Enhanced Second-Harmonic Generation of van der Waals CuInP2S6 via Pressure-Regulated Cationic Displacement

Design and exploration of high-performance nonlinear optical (NLO) materials have long been sought with the goal of tunable local structures and NLO properties for advanced laser technology. Thus far, the design strategies for second-order NLO materials have been mainly focused on anionic groups that have made great progress in the development of new NLO compounds. However, few studies have focused on the effects of cationic components and their contributions to NLO properties have long been underappreciated and remain unclear. Here, by introducing pressure to continuously tune the Cu displacement, we demonstrate the significant role of the cationic configuration in NLO properties, and a remarkable enhancement by one order of magnitude in second-harmonic generation (SHG) has been achieved at 3.4 GPa in thiophosphate CuInP2S6 (CIPS). In situ high-pressure structural characterization indicates that Cu cations move from the van der Waals edge to the cages of S6 octahedra during compression and subsequently form highly distorted [CuS6] octahedra at 3.2 GPa.

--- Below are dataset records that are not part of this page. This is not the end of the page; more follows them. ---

## K3Mg4CrO8 [C2/m], (1 0 0) surface
an ML model of the study of adsorption in HSE06+D4 (starting from r2SCAN+rVV10's structures) results
sulfur adsorption energy E_ads at the HSE06-D4 level: -0.68 eV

Q: What does ML-r2SCAN meta-GGA give for the GaAs(100)–BeCu interface?
A: The interfacial energy σ is 1.36 J/m2.

Q: What does ML-r2SCAN meta-GGA give for the SiGe(100)–NbPt2 interface?
A: The interfacial energy σ is 0.19 J/m2.

Task: estimate the ML-r2SCAN meta-GGA result for the Ga2AsP(110)–HfRu interface.
Answer: interfacial energy σ 0.98 J/m2

Task: estimate the ML-r2SCAN meta-GGA result for the ZnO(000-1)–Lu interface.
Answer: interfacial energy σ -7.10 J/m2

Q: What does ML-r2SCAN meta-GGA give for the CdSe(0001)–Ni2In interface?
A: The interfacial energy σ is 0.18 J/m2.

Task: estimate the ML-r2SCAN meta-GGA result for the α-Ga2O3(0001)–α-FeSi2 interface.
Answer: interfacial energy σ -1.47 J/m2

Q: What does ML-r2SCAN meta-GGA give for the CdTe(110)–HfB2 interface?
A: The interfacial energy σ is 1.93 J/m2.

Task: estimate the ML-r2SCAN meta-GGA result for the Si(110)–LaPd5 interface.
Answer: interfacial energy σ -1.08 J/m2

Task: estimate the ML-r2SCAN meta-GGA result for the InAlP2(001)–Pt3Sn interface.
Answer: interfacial energy σ 0.07 J/m2

Q: What does ML-r2SCAN meta-GGA give for the Si(110)–Ti5Ge3 interface?
A: The interfacial energy σ is 0.45 J/m2.

Task: estimate the ML-r2SCAN meta-GGA result for Cu on AlAs(110).
Answer: interfacial energy σ 1.20 J/m2

Q: What does ML-r2SCAN meta-GGA give for BaSi on AlP(110)?
A: The interfacial energy σ is 0.11 J/m2.

Task: estimate the ML-r2SCAN meta-GGA result for Sc3Si5 on CdZnTe2(110).
Answer: interfacial energy σ 0.25 J/m2

Q: What does ML-r2SCAN meta-GGA give for RuGa on AlGaN2(000-1)?
A: The interfacial energy σ is 2.17 J/m2.

Q: What does ML-r2SCAN meta-GGA give for the 3C-SiC(110)–MgGa2 interface?
A: The interfacial energy σ is 1.92 J/m2.

Task: estimate the ML-r2SCAN meta-GGA result for ZrGa2 on GaSb(001).
Answer: interfacial energy σ 0.90 J/m2

Task: estimate the ML-r2SCAN meta-GGA result for the InP(100)–PtGa2 interface.
Answer: interfacial energy σ 0.76 J/m2

Q: What does ML-r2SCAN meta-GGA give for the c-BN(001)–IrO2 interface?
A: The interfacial energy σ is -1.76 J/m2.

Task: estimate the ML-r2SCAN meta-GGA result for the AlN(10-10)–ZrRh3 interface.
Answer: interfacial energy σ 2.03 J/m2

Task: estimate the ML-r2SCAN meta-GGA result for K on β-Ga2O3(010).
Answer: interfacial energy σ 0.17 J/m2

Q: What does ML-r2SCAN meta-GGA give for the β-Ga2O3(100)–Er interface?
A: The interfacial energy σ is -6.94 J/m2.

Q: What does ML-r2SCAN meta-GGA give for the AlGaAs2(001)–La2Sn5 interface?
A: The interfacial energy σ is -0.02 J/m2.

Task: estimate the ML-r2SCAN meta-GGA result for Hf2Ga on BeTe(001).
Answer: interfacial energy σ 0.53 J/m2

Task: estimate the ML-r2SCAN meta-GGA result for the AlN(0001)–Zr5Si3 interface.
Answer: interfacial energy σ 2.13 J/m2

Task: estimate the ML-r2SCAN meta-GGA result for NbRh on InGaAs2(110).
Answer: interfacial energy σ 0.55 J/m2

Task: estimate the ML-r2SCAN meta-GGA result for the diamond(100)–V5Si3 interface.
Answer: interfacial energy σ 4.24 J/m2

Task: estimate the ML-r2SCAN meta-GGA result for Au5Sn on InGaP2(001).
Answer: interfacial energy σ 0.26 J/m2

Q: What does ML-r2SCAN meta-GGA give for Pd3B on In2AsP(110)?
A: The interfacial energy σ is 0.22 J/m2.

Q: What does ML-r2SCAN meta-GGA give for the InGaAs2(001)–SnP3 interface?
A: The interfacial energy σ is 0.58 J/m2.

Q: What does ML-r2SCAN meta-GGA give for the CdZnTe2(110)–Nb2AlC interface?
A: The interfacial energy σ is 0.67 J/m2.

Task: estimate the ML-r2SCAN meta-GGA result for the β-Ga2O3(100)–TiPt8 interface.
Answer: interfacial energy σ 1.32 J/m2

Q: What does ML-r2SCAN meta-GGA give for the AlN(10-10)–Sc5Si3 interface?
A: The interfacial energy σ is 1.51 J/m2.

We quantitively demonstrate the contributions of cationic displacement on the octahedral distortion and interband dipole moments, which dominate optical nonlinearity and determine the enhanced SHG. This work deepens the fundamental understanding of the relationship between cationic displacement and SHG properties, thus providing new paths to NLO material design by optimizing the cationic configurations.